If you wonder, I need the console because I want to schedule the script using SQLAgent (or taskmanager or whatever). Thank you!

+1  A: 

PHP's poor support for the non English world is well known. I've never used a database with characters outside the basic ASCII realm, but obviously you already have a work around and it seems you just have to live with it.

If you wanted to take it a step further, you could: 1. Write an array that contains all the special chars and their CHR equivalents 2. foreach the array and str_replace on the query

But if the query is hardcoded, I guess what you have is fine. Also, make sure you are using the latest PHP, at least 4.4.x, there's always a change this was fixed but I skimmed the 4.x.x release notes and I don't see anything that relates to your problem.

TravisO
+1  A: 

The thing to remember about PHP strings is that they are streams of bytes. If you want to get the data in the correct character set (for whatever you are doing), you have to do this explicitly through some kind of function or filter. It's all pretty low-level.
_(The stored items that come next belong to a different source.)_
[HISS+SOC] SrRhO6I [P312]: calculated bandgap = 4.61 eV
[DFT-HSE06] Pb5SnSe5S [Pm]: calculated bandgap = 0.50 eV
[mTASK] MgS2 [Pa-3], (001) surface, 15.2 Å film: calculated bandgap = 3.73 eV
[HSE12s] Hf2ZrCo3 [P4/mmm], (1 1 0) slab, 4.4 Å film: calculated bandgap = 0.00 eV
[DFT-HSE06] NaLa2TlSeS3 [Pm]: calculated bandgap = 2.27 eV
[GAM] Ga2Al [P4/mmm], (0 0 1) slab, 12.2 Å film: calculated bandgap = 0.00 eV
[DFT-HSE06] AlB5N6 [C2], (1 0 0) slab, 11.9 Å film: calculated bandgap = 3.47 eV
[DFT-HSE06] MgTl2SiSe4 [I-42m], (1 0 0) slab, 11.9 Å film: calculated bandgap = 1.37 eV
[HISS] Ba2Cu3O5 [Immm], (0 1 0) slab, 3.9 Å film: calculated bandgap = 0.00 eV
[DFT-HSE06] Na2HOBr [P21/m]: calculated bandgap = 4.76 eV
[DFT-PBEsol] NiGeO3 [R-3]: calculated bandgap = 0.99 eV
[DFT-HSE06] Zr4TaN4 [I4/m], (0 0 1) slab, 9.2 Å film: calculated bandgap = 0.00 eV
[HSEsol] BaS [P6_3/mmc]: calculated bandgap = 2.73 eV; vs lab value: BaS (Fm-3m): band gap = 4.0 eV
[DFT-HSE06] Ir7Cd [Immm]: calculated bandgap = 0.00 eV
[DFT-PBEsol] Sr5CaSe6 [P-62m]: calculated bandgap = 1.65 eV
[HSE12] FeCo5Ni12 [Cmmm], (0 1 0) slab, 10.5 Å film: calculated bandgap = 0.00 eV
[DFT-HSE06] YCo4Sn2Ge4 [I-42m], (1 0 0) slab, 9.8 Å film: calculated bandgap = 0.00 eV
[DFT-HSE06] Ti3MoRh [Cmcm]: calculated bandgap = 0.00 eV
[DFT-r2SCAN] PtAg [R-3m], (10-11) slab, 4.8 Å film: calculated bandgap = 0.00 eV
[DFT-PBEsol] CaPd2GaGe [P4/nmm]: calculated bandgap = 0.00 eV
[DFT-HSE06] Pb6Se5Te [C2/m], (010) surface, 13.1 Å film: calculated bandgap = 1.50 eV
[PBEsol+DMFT] MnPt2Al [P4/mmm], (110) surface, 8.0 Å film (remark: not the ground state): calculated bandgap = 0.00 eV
[WC] Pd3Ag4 [Immm]: calculated bandgap = 0.00 eV
[WC] MgGeSb2 [P3m1], (11-20) slab, 6.6 Å film: calculated bandgap = 0.00 eV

DFT results

We ran r2SCAN on the (101̄1) surface of rhombohedral AlFe₄Si₃ [#146] and found that its adsorption energy of whole NH3 in r2SCAN is -0.90 eV. We ran r2SCAN on the (01-12) surface of TaMn7Si8 [R3] and found that its adsorption energy of whole NH3 in r2SCAN is -1.09 eV. When the (100) surface of monoclinic ordered Ca₂Sn₀.₅Ge₀.₅ [#11] is calculated with r2SCAN, the adsorption energy of whole NH3 in r2SCAN is -0.81 eV. We ran r2SCAN on the (110) surface of antiperovskite PbSr₃O and found that its adsorption energy of whole NH3 in r2SCAN is -0.65 eV. We ran r2SCAN on the (100) surface of Ba4ZnO [Cmcm] and found that its adsorption energy of whole NH3 in r2SCAN is -0.70 eV. When the (201) surface of orthorhombic Hf₃UC₄ [#65] is calculated with r2SCAN, the adsorption energy of whole NH3 in r2SCAN is -0.87 eV. We ran r2SCAN on the (10-10) surface of ScHfBi2 [P-3m1] and found that its adsorption energy of whole NH3 in r2SCAN is -1.21 eV. We ran r2SCAN on the (110) surface of orthorhombic VTiLiO₄ [#74] and found that its adsorption energy of whole NH3 in r2SCAN is -1.03 eV. When the (301) surface of tetragonal Mg₁₇ScGe₉ [#119] is calculated with r2SCAN, the adsorption energy of whole NH3 in r2SCAN is -1.21 eV. We ran r2SCAN on the (021) surface of orthorhombic Sn₃Ba₉Na₂O₄ [#65] and found that its adsorption energy of whole NH3 in r2SCAN is -0.76 eV. We ran r2SCAN on the (101̄4) surface of rhombohedral TaCaN₂ [#166] and found that its adsorption energy of whole NH3 in r2SCAN is -0.60 eV. When the (101̄2) surface of trigonal HfLa₂N₃ [#164] is calculated with r2SCAN, the adsorption energy of whole NH3 in r2SCAN is -0.74 eV. We ran r2SCAN on the (100) surface of cubic InNi₄Lu [#216] and found that its adsorption energy of whole NH3 in r2SCAN is -1.14 eV. We ran r2SCAN on the (0001) surface of rhombohedral Zr₄SrCN₄ [#166] and found that its adsorption energy of whole NH3 in r2SCAN is -0.93 eV. When the (0001) surface of hexagonal Mn₅Si₃ is calculated with r2SCAN, the adsorption energy of whole NH3 in r2SCAN is -1.22 eV. We ran r2SCAN on the (201) surface of monoclinic WAlO₄ [#12] and found that its adsorption energy of whole NH3 in r2SCAN is -1.97 eV.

Computed values

compound; system; functional; remark; gallium-69 contact hyperfine constant [MHz]; axial hyperfine coupling constant b of ⁶⁹Ga (with A∥ = a + 2b) [MHz]
gallium nitride GaN; Fe atom occupying a Ga lattice site, charge 0, spin 5/2, about C3v symmetry, nucleus: Ga with 4 N at 1.94 to 1.95 Å, 3.19 Å from the atom with the most spin, mean of 6 alike; hybrid DFT (HSE06); the isotropic part lacks core polarization; 6.26; 0.94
Crystal, Space group, Functional, Result
Sr4Nb2O9, Immm, r²SCAN, effective mass of electrons 1.10 m₀
Ru2MoV, P4/mmm, r²SCAN, C11 461 GPa; C12 158 GPa; C13 220 GPa; C33 403 GPa; C44 111 GPa; C66 82.4 GPa
VRb3S4, Pnma, r2SCAN+rVV10, hole mass along the a-axis 3.1 m₀; hole effective mass along [010] 3.2 m₀; effective hole mass along the crystallographic c axis 7.9 m₀
MnCu5Br12, C2/m, r2SCAN+U+rVV10, average Cu Bader charge 0.81 e; average Mn Bader charge 1.34 e; average Br Bader charge -0.45 e
Zn2Pr, Imma, r²SCAN, ρλ product along the least favorable axis 14.6 ×10⁻¹⁶ Ω m²
MgAgTlF6, P42nm, r2SCAN shifted to the HSE06 gap, n(0) 1.61; ε∞ 2.60; real refractive index (589 nm) 1.67; static electronic birefringence 0.023; optical birefringence at 589 nm 0.018; direct optical absorption onset E_onset at 1 μm⁻¹ 2.60 eV
Cu4RhY, F-43m, r²SCAN, wavelength of the reflectance dip 640 nm; reflectivity at the bottom of the spectral dip 54 %
Ta6RhPd, Pm-3, r²SCAN, atomic volume 17.1 Å³/atom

Depending on your setup, you may need to know the internal character set of the strings in the database, but at the very least you need to know what character set the database is sending to PHP (because, remember, to PHP it's just a stream of bytes).
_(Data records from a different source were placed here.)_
Computed values

Nb4O15Sr5 (P-3c1) / BLYP (remark: of the electrons alone, at long wavelengths) / refractive index: 2.18 / birefringence: 0.153
ScF3 (Pm-3m) / HSEsol / lattice constant a: 4.003 Å; vs experiment: a = 4.013 Å (300 K, diffraction)
CrB-type NiPr / revPBE+D3 / volume: 21.4 Å³ per atom; vs experiment: volume = 22.06 Å³/atom (diffraction)
ZnCr2O4 (Fd-3m) / PBE+U / formation energy: -2.23 eV per atom; vs experiment: formation enthalpy = -1550 kJ/mol, or -2.29 eV/atom (298 K, thermochemical tables)
olivine LFP / optB86b-vdW / volume: 10.3 Å³ per atom; vs experiment: volume = 10.41 Å³/atom (293 K, diffraction)
zinc-blende gallium(III) arsenide / HSE06 hybrid DFT / theoretical least direct gap: 1.27 eV; vs experiment: band gap = 1.42 eV (298 K, direct)
A15 GeV3 / optB88-vdW / isotropic shear modulus: 39.9 GPa / isotropic Young's modulus: 112 GPa / isotropic Poisson's ratio: 0.400 / elastic constant C11: 236 GPa / elastic constant C12: 162 GPa / elastic constant C13: 162 GPa; vs experiment: C11 = 291.4 GPa (A15, single crystal, 298 K), C12 = 108.2 GPa (A15, single crystal, 298 K)
cubic GaMo4S8 / r2SCAN meta-GGA / magnetic moment: 0.08 μB per atom
cubic hafnium(IV) nitride / BEEF-vdW / bulk modulus: 206 GPa; vs experiment: bulk modulus = 227 GPa (powder, compression measurements)
Fe2GaMn (Fm-3m) / r2SCANh / volume: 13.4 Å³ per atom
NaCl-type potassium bromide / r2SCAN+D3 / isotropic shear modulus: 9.15 GPa / isotropic Young's modulus: 23.3 GPa / isotropic Poisson's ratio: 0.275 / elastic constant C11: 43.6 GPa / elastic constant C12: 4.2 GPa / elastic constant C13: 4.2 GPa; vs experiment: shear modulus = 7.2 GPa (rocksalt), Young's modulus = 27 GPa, Poisson's ratio = 0.276 (298 K, adiabatic, Hill average of single-crystal elastic constants, ultrasonic), C11 = 34.6 GPa (rock-salt, single crystal, 293 K), C12 = 5.8 GPa (adiabatic)
Cl5Hg7InS6 (P-1), geometry: r2SCAN-rVV10 / DD-r2SCANH with spin-orbit coupling / theoretical least direct gap: 3.05 eV
B4Mn3 (Immm) / DFT (PBE) / magnetic moment: 0.30 μB per atom
Na2WO4 (Fd-3m) / PBE+D3 / static dielectric constant: 5.9; vs experiment: static permittivity = 5.6 (powder, microwave dielectric measurement at 13.1 GHz)
B1 chromium mononitride / vdW-DF3-opt2 (remark: without LO-TO splitting) / highest zone-center phonon: 547 cm⁻¹; vs experiment: CrN (Fm-3m): highest zone-centre phonon = 403 cm⁻¹ (film, 300 K, far-infrared ellipsometry)
3C-silicon carbide / vdW-DF-cx / theoretical least direct gap: 4.50 eV; vs experiment: smallest direct gap = 6.0 eV (cubic, 300 K)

Then you have to know the target character set (and possibly specify it, which you really should anyway). For example, say that you are getting utf-8 from the database, but wish to send a latin-1 (and therefore base64 or q-printable encoded as 'Content-transfer-encoding'):

$send_string = base64_encode(utf8_decode($database_string));

Of course in this case, you'd have to know that all the utf-8 characters exist in the latin-1 character set, and you probably wouldn't really want base64 (PHP unfortunately does not have a good q-printable encoding function, though curiously, it does for decoding), and if you aren't talking about utf-8 <=> latin-1 you'll want to whip out the mbstring functions instead.
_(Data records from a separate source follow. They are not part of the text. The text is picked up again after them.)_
compound	symmetry	method	remark	result
P4/mbm Mo3B2(100) on P-421m BaSe3(100)	-	r²SCAN+rVV10	-	shortest distance across 2.03 Å; interface dipole -1.21 eV
Im-3m Na(110) on Pm-3m HoHg(110)	-	r²SCAN+rVV10	-	work of separation 0.953 J/m²; shortest distance across 3.21 Å; contact potential -0.896 eV
body-centered cubic Mo(110) grown on antifluorite Ir<sub>2</sub>P(110)	-	r²SCAN+rVV10	-	work of separation 5.07 J/m²; shortest distance across 2.58 Å; contact potential -0.515 eV
tetragonal Sr<sub>2</sub>TiO<sub>4</sub>(001) on a trigonal CaMg<sub>2</sub>Sb<sub>2</sub>(0001) substrate	-	r²SCAN+rVV10 with HSE06 band edges	-	valence offset (film less substrate) -3.54 eV; conduction offset (film less substrate) -1.18 eV
orthorhombic PtGe<sub>2</sub>(010) grown on inverse perovskite Ti<sub>3</sub>AlN(100)	-	r²SCAN+rVV10	-	work of separation 2.70 J/m²; shortest distance across 2.61 Å; contact potential 0.590 eV
bilayer with LaOBr on top of PtO<sub>2</sub>	-	r²SCAN+rVV10 with HSE06 band edges	this method failed a lab check: barrier for holes	hole barrier from the lower sheet into the upper -0.303 eV
bilayer with AlOCl on top of BiClTe	-	r²SCAN+rVV10	-	binding energy 9.85 meV/Å²; spacing 3.62 Å; interface dipole -0.0895 eV
trigonal Ta<sub>2</sub>C(01-11)/cubic ZnS(110)	-	r²SCAN+rVV10 with HSE06 band edges	this method failed a lab check: a barrier's change between two metals on one substrate	electron barrier 0.953 eV; hole barrier 2.45 eV
orthorhombic CrSBr(001) on a B1 LiF(100) substrate	-	r²SCAN+rVV10 with HSE06 band edges	-	valence offset (film less substrate) 2.35 eV; conduction offset (film less substrate) -7.76 eV
Sc<sub>2</sub>Si<sub>2</sub>O<sub>7</sub>(111) (thortveitite type) covered by Au(111)	-	r²SCAN+rVV10 with HSE06 band edges	-	electron barrier 2.99 eV
SrMg<sub>5</sub>Sb<sub>4</sub> (strontium magnesium antimonide)	P-3m1, #164	r²SCAN+rVV10	-	work of adhesion to Mg(0001) by r2SCAN+rVV10 0.57 J/m²; energy of the interface with Mg(0001) by r2SCAN+rVV10 0.67 J/m²; wetting ratio with Mg(0001) by r2SCAN+rVV10 0.403
cubic LaSe(100) grown on MgCu2-type HfMo<sub>2</sub>(100)	-	r²SCAN+rVV10	-	work of separation 1.97 J/m²; shortest distance across 2.56 Å; contact potential -1.39 eV
BeO(10−10) (wurtzite type) covered by In(101)	-	r²SCAN+rVV10 with HSE06 band edges	-	electron barrier 5.03 eV
orthorhombic CuSe<sub>2</sub>(010)/orthorhombic Rb<sub>2</sub>ZnCl<sub>4</sub>(010)	-	r²SCAN+rVV10 with HSE06 band edges	this method failed a lab check: a barrier's change between two metals on one substrate	electron barrier 3.07 eV; hole barrier 2.89 eV
trigonal SnS<sub>2</sub>(0001) on a cubic SrSe(100) substrate	-	r²SCAN+rVV10 with HSE06 band edges	-	valence offset (film less substrate) -1.81 eV; conduction offset (film less substrate) -2.47 eV
rhombohedral LaAlO<sub>3</sub>(10-14) grown on monoclinic La<sub>2</sub>Si<sub>2</sub>O<sub>7</sub>(011)	-	r²SCAN+rVV10	-	work of separation 1.08 J/m²; shortest distance across 2.28 Å; interface dipole 1.99 eV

ZnSc4Ga2GeS12 [P2_1, monoclinic] by HSE -> theoretical band gap in the presence of spin-orbit coupling 2.72 eV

As far as the console, you'd have to know what PHP is getting when you are typing in special characters from the console, which probably depends on the shell and/or PHP settings. But remember that PHP only understands strings as byte byte byte and you should be able to work it out.

ruquay
Isn't it more that latin-1 characters exists in UTF-8? All the first UTF-8 characters are the same as ASCII and you can also find all latin-1 but UTF-8 is a variable-length character encoding that can represent any character in the Unicode standard, so more than 100,000.
lpfavreau
+2  A: 

Depending on the type of characters you have in your database, it might be a console limitation I guess. If you type chcp in the console, you'll see what is the active code page, which might something like CP437 also known as Extended ASCII. If you have characters out of this code page, like in UTF8, you might run into problems. You can change the current active code page by typing chcp 65001 to switch to UTF8.

You might also want to change the default Raster font to Lucida Console depending on the required characters as not all fonts support extended characters (right click on command prompt window's title, properties, font).

As already said, PHP's unicode support is not ideal, but you can manage to do it in PHP5 with a few well placed function call of utf8_decode. The secret of character encoding is to understand well what is the current encoding of all the tools you are using: database, database connection, current bytes in your PHP variable, your output to the console screen, your email's body encoding, your email client, and so on...

For everything that have special characters, in our modern days, something like UTF8 is often recommended. Make sure everything along the way is set to UTF8 and convert only where necessary.

lpfavreau
A: 

I need to connect PHP5.X with microsoft sql server 2005 ... i m using iis server in xp.. any one can help me please..

Thankyou..

Arun